On Thu, Jun 11, 2009 at 8:06 PM, Linus
Torvalds<torvalds@...ux-foundation.org> wrote:
> Give it up. Packagers can trivially generate their own sub-packages. They
> do it all the time. They already do it for the user-mode header files,
> extracted from the kernel - something you've worked on yourself.
>
> So your point is clearly bogus, and dishonest.
>
> You haven't actually looked the real problem in the eye, and acknowledged
> the disaster that is oprofile. Let's give a _new_ approach a chance, and
> see if we can avoid the mistakes of yesteryear this time.
Yup, I wonder what all the fuzz is about. We already have userspace
tools in the kernel but people keep putting them under Documentation
(to avoid this discussion, probably).
For those who think an external repository is a good idea, I invite
you to compare the success of kmemtrace (kernel memory profiler) and
perf. The former has its userspace part out-of-tree and has gained
zero new developers. Sure, there are probably fewer people interested
in memory profiling and I or Eduard surely don't have the sex appeal
of Ingo Molnar (yet anyway). But even if you take these factors into
account, I'd argue that big part of the success has been the fact that
it's easily accessible and hackable. And that pretty much means that
the code needs to sit in the kernel tree, following kernel development
process.

__________________________________________________

Does each of these statements agree with the email above about keeping tools in the kernel tree? Answer yes or no and quote the words that settle it.
1. The userspace part of kmemtrace has picked up several new developers.
2. Packagers already make their own sub-packages for the user-mode header files.
3. People keep placing userspace tools under Documentation.

• _Supplied information_
__________________________________________________

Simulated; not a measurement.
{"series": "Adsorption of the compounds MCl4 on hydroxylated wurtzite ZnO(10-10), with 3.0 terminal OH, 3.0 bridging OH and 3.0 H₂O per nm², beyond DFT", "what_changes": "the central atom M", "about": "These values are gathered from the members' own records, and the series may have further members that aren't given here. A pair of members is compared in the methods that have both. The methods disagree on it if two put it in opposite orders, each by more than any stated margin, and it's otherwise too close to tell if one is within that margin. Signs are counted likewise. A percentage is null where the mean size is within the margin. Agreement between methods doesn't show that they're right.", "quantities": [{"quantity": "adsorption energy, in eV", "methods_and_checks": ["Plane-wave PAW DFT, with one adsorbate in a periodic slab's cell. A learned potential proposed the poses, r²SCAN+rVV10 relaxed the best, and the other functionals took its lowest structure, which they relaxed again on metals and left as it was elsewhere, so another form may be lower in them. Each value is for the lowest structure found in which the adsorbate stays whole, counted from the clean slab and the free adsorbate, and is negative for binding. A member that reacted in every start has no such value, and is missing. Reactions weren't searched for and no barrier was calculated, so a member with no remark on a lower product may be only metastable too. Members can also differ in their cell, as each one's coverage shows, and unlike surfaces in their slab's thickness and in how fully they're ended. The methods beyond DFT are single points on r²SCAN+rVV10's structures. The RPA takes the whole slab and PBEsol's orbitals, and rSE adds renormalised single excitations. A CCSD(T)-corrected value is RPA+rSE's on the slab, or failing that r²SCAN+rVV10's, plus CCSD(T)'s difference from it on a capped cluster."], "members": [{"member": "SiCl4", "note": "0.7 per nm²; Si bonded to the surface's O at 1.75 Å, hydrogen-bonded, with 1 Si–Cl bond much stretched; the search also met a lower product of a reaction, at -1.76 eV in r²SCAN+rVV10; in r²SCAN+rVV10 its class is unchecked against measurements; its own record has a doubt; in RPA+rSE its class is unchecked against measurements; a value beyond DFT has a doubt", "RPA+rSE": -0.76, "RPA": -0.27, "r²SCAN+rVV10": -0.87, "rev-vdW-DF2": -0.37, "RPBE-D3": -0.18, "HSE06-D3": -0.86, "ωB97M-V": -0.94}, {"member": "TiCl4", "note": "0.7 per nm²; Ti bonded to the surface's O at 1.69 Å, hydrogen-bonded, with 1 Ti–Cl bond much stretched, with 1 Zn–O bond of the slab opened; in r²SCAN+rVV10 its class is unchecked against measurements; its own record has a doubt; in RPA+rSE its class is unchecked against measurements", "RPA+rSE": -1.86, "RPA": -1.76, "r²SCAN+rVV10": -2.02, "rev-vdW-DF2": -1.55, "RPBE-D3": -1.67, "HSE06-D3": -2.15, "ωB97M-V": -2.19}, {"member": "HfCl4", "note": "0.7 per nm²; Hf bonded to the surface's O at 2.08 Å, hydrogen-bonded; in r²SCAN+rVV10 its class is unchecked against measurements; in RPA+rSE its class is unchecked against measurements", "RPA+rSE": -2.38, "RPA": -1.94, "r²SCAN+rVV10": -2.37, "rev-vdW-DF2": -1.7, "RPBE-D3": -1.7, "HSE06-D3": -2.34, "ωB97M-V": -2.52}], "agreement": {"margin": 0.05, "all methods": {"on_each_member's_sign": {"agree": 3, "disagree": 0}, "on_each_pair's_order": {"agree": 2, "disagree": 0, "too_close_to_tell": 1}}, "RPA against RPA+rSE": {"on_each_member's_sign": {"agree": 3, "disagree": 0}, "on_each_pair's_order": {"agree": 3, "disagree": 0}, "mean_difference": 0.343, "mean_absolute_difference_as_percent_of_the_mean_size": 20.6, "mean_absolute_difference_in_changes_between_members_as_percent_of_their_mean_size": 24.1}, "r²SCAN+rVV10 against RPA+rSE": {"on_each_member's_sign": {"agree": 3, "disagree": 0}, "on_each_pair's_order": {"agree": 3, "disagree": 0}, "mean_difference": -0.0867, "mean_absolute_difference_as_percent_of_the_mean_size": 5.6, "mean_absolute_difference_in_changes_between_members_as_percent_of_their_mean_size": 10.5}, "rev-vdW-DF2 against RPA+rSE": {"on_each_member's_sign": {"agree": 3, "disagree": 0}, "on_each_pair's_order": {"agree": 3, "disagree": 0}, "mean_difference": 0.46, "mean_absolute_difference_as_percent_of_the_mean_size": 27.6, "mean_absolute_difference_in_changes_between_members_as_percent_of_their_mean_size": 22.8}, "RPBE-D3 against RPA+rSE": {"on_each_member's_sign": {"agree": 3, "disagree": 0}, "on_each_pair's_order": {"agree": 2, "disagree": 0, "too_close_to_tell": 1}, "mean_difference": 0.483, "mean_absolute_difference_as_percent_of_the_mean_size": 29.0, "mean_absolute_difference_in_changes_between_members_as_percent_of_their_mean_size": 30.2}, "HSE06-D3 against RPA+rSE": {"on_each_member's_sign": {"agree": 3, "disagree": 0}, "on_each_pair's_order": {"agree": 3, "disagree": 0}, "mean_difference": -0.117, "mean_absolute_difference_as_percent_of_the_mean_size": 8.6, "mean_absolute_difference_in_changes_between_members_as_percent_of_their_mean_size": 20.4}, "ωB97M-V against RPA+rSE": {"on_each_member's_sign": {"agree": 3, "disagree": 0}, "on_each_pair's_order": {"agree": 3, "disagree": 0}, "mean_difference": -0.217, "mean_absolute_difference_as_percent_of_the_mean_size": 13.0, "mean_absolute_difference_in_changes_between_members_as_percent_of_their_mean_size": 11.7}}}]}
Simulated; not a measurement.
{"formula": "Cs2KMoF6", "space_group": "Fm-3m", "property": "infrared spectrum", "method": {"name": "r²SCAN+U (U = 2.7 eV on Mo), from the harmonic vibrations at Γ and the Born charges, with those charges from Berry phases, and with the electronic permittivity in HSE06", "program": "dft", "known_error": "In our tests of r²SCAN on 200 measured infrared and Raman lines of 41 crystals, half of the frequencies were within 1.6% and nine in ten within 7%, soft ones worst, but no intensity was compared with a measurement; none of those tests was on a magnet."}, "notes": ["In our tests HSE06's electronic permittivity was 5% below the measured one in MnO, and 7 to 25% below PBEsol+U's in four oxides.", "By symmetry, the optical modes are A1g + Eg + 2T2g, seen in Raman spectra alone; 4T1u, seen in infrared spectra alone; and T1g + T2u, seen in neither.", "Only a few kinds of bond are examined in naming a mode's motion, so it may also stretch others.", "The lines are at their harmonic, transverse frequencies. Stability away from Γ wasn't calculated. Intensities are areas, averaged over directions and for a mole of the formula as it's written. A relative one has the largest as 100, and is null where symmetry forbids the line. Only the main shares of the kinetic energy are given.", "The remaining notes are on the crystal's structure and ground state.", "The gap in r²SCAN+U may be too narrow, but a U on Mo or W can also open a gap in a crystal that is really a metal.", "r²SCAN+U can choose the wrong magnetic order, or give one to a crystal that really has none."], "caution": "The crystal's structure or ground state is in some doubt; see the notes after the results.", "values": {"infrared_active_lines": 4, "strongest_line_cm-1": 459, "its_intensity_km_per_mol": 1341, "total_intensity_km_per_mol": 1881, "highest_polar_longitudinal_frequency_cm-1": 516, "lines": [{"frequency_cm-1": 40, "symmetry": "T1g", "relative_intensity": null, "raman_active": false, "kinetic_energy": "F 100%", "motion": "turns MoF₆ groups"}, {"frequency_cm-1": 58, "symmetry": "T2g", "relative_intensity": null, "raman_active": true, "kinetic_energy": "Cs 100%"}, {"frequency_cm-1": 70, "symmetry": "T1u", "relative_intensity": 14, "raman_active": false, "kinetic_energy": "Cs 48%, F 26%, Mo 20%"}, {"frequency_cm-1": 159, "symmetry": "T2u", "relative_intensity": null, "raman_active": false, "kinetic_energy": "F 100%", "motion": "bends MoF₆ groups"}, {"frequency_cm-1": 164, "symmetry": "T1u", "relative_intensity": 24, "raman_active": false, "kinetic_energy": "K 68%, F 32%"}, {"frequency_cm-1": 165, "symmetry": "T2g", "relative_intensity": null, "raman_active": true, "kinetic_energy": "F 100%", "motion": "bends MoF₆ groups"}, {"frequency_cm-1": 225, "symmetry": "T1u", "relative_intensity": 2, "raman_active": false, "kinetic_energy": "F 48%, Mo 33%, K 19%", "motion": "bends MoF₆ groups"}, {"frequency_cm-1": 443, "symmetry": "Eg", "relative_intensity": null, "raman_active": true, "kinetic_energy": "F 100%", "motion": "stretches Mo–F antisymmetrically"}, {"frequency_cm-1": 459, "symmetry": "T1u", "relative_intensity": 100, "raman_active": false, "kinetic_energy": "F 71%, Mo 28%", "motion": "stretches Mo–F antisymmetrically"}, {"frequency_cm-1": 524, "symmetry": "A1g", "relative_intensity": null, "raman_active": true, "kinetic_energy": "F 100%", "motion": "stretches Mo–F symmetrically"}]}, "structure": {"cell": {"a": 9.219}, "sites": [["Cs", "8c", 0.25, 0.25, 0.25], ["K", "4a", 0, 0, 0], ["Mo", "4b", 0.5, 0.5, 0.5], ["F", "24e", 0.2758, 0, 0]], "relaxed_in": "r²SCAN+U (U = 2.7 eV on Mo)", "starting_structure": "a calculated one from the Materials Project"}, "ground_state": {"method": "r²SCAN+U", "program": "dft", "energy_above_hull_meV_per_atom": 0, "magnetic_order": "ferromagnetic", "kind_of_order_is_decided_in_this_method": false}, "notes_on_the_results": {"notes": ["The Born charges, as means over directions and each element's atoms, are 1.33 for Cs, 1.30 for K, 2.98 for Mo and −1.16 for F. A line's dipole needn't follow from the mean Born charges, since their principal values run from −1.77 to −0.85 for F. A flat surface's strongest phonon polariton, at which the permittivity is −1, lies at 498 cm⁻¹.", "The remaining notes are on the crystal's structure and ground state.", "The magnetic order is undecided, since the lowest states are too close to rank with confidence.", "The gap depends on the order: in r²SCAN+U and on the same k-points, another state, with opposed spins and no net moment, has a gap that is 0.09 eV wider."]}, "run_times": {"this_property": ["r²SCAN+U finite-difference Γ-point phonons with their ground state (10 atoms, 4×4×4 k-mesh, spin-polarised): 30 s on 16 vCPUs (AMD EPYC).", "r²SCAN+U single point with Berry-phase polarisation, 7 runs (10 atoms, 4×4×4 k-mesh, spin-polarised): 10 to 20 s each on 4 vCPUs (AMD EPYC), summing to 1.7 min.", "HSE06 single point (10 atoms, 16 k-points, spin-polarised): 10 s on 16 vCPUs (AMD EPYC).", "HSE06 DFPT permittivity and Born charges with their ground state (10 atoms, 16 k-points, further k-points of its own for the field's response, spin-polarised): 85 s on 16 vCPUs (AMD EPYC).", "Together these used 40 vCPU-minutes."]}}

__________________________________________________

• _Output for this task_
1. No. The email says kmemtrace "has its userspace part out-of-tree and has gained zero new developers."
2. Yes. "Packagers can trivially generate their own sub-packages" and "They already do it for the user-mode header files."
3. Yes. "We already have userspace tools in the kernel but people keep putting them under Documentation."